- _PROBLEM REQUIREMENTS_
Would you copy the material below word for word, beginning with its first line and ending with the line that contains "9. Ga3OBr5(111) surface"?
[DATA LISTING Boundary: Start]
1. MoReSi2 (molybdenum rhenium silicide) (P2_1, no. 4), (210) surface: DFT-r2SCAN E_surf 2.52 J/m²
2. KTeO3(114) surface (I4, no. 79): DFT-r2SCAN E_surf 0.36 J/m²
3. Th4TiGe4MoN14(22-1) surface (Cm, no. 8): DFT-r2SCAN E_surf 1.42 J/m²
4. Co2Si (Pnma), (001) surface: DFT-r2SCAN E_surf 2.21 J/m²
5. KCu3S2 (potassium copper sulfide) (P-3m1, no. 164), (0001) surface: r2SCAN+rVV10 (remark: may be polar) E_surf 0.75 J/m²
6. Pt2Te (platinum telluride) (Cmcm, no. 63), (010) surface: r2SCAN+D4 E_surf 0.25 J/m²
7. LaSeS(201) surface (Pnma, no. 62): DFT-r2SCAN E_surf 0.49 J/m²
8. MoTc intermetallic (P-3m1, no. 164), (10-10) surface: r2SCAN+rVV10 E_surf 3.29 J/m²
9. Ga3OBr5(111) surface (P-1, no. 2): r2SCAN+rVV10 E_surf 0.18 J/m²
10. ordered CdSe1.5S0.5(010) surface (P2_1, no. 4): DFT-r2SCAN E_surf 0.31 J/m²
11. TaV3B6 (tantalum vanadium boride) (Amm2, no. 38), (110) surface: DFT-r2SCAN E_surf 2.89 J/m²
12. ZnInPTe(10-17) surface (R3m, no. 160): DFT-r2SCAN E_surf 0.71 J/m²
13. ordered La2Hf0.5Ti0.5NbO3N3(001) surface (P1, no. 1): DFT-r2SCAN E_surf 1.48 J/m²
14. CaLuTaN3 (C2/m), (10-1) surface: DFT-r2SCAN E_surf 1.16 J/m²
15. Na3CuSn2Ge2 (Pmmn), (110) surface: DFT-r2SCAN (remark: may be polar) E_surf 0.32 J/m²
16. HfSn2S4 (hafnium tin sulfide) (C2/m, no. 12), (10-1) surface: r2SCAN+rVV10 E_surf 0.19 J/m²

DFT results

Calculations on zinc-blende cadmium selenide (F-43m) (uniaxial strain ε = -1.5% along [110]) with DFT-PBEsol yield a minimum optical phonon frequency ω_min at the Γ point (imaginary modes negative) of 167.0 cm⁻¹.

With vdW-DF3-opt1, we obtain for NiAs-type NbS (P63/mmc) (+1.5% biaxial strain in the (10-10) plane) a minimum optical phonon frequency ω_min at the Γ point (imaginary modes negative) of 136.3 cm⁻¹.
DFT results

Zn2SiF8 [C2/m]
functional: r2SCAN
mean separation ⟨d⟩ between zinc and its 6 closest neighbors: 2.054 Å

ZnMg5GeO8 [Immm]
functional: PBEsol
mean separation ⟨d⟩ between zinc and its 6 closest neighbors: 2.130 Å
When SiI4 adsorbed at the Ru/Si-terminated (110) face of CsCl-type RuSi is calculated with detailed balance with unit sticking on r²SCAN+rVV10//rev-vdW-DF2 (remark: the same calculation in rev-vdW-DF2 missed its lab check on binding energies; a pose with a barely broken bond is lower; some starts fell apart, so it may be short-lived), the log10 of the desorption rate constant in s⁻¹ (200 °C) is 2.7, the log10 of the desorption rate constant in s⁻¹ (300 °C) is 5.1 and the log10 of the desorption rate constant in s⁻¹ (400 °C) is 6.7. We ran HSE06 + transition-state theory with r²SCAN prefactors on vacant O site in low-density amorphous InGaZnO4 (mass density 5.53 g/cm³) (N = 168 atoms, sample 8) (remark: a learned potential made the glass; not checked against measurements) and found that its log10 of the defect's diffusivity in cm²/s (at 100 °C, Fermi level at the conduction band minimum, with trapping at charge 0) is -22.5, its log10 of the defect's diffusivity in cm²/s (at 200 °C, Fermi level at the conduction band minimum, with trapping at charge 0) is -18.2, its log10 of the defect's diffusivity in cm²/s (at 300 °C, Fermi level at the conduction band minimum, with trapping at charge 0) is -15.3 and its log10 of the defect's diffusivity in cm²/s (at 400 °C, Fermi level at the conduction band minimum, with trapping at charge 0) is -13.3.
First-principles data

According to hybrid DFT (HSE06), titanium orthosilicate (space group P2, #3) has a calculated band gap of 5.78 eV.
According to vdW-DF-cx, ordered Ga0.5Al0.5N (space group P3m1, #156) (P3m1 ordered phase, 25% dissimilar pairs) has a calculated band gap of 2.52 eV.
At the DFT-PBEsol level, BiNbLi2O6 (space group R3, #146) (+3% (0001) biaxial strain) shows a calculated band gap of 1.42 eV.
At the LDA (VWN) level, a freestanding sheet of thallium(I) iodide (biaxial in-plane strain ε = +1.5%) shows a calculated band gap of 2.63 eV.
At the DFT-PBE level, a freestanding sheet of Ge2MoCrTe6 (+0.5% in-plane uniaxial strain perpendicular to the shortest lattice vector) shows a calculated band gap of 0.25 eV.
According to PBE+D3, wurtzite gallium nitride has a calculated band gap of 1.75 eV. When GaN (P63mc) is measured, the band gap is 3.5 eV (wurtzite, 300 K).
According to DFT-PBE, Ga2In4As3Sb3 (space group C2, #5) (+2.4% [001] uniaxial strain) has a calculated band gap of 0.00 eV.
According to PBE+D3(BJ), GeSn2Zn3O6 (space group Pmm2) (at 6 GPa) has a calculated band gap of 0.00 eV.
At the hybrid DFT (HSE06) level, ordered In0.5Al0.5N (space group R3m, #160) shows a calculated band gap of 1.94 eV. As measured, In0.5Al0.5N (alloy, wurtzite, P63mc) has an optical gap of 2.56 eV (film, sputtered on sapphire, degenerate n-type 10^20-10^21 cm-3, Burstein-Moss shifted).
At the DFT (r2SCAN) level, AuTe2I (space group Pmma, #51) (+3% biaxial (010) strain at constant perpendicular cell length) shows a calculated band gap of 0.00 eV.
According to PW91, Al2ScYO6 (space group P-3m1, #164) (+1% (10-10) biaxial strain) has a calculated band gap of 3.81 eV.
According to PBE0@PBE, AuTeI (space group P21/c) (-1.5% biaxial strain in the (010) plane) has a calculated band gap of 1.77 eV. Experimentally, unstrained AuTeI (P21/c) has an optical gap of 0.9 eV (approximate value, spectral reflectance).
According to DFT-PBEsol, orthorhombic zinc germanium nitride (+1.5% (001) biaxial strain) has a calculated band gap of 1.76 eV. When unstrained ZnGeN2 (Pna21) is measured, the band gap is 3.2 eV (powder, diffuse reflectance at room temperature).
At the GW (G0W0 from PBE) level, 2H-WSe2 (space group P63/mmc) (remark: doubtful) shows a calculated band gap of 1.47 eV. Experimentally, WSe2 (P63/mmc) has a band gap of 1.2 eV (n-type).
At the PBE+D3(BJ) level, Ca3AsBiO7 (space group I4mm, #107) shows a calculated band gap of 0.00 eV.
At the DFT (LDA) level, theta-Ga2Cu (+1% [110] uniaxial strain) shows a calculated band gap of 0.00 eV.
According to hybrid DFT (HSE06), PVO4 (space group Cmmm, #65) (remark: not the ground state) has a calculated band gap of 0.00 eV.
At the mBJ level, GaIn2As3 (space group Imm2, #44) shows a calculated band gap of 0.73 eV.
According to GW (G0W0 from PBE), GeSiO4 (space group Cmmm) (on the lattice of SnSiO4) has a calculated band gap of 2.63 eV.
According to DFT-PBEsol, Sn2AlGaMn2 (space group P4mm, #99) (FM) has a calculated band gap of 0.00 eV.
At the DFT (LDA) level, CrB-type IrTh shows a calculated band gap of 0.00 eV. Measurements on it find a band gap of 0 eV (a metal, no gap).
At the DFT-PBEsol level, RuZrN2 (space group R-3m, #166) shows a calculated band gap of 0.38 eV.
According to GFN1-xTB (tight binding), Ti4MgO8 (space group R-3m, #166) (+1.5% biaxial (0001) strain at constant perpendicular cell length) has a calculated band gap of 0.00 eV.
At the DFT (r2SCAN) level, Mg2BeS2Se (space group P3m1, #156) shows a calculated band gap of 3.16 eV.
[DATA LISTING Boundary: End]
- _ANSWER TO THE PROBLEM_
1. MoReSi2 (molybdenum rhenium silicide) (P2_1, no. 4), (210) surface: DFT-r2SCAN E_surf 2.52 J/m²
2. KTeO3(114) surface (I4, no. 79): DFT-r2SCAN E_surf 0.36 J/m²
3. Th4TiGe4MoN14(22-1) surface (Cm, no. 8): DFT-r2SCAN E_surf 1.42 J/m²
4. Co2Si (Pnma), (001) surface: DFT-r2SCAN E_surf 2.21 J/m²
5. KCu3S2 (potassium copper sulfide) (P-3m1, no. 164), (0001) surface: r2SCAN+rVV10 (remark: may be polar) E_surf 0.75 J/m²
6. Pt2Te (platinum telluride) (Cmcm, no. 63), (010) surface: r2SCAN+D4 E_surf 0.25 J/m²
7. LaSeS(201) surface (Pnma, no. 62): DFT-r2SCAN E_surf 0.49 J/m²
8. MoTc intermetallic (P-3m1, no. 164), (10-10) surface: r2SCAN+rVV10 E_surf 3.29 J/m²
9. Ga3OBr5(111) surface (P-1, no. 2): r2SCAN+rVV10 E_surf 0.18 J/m²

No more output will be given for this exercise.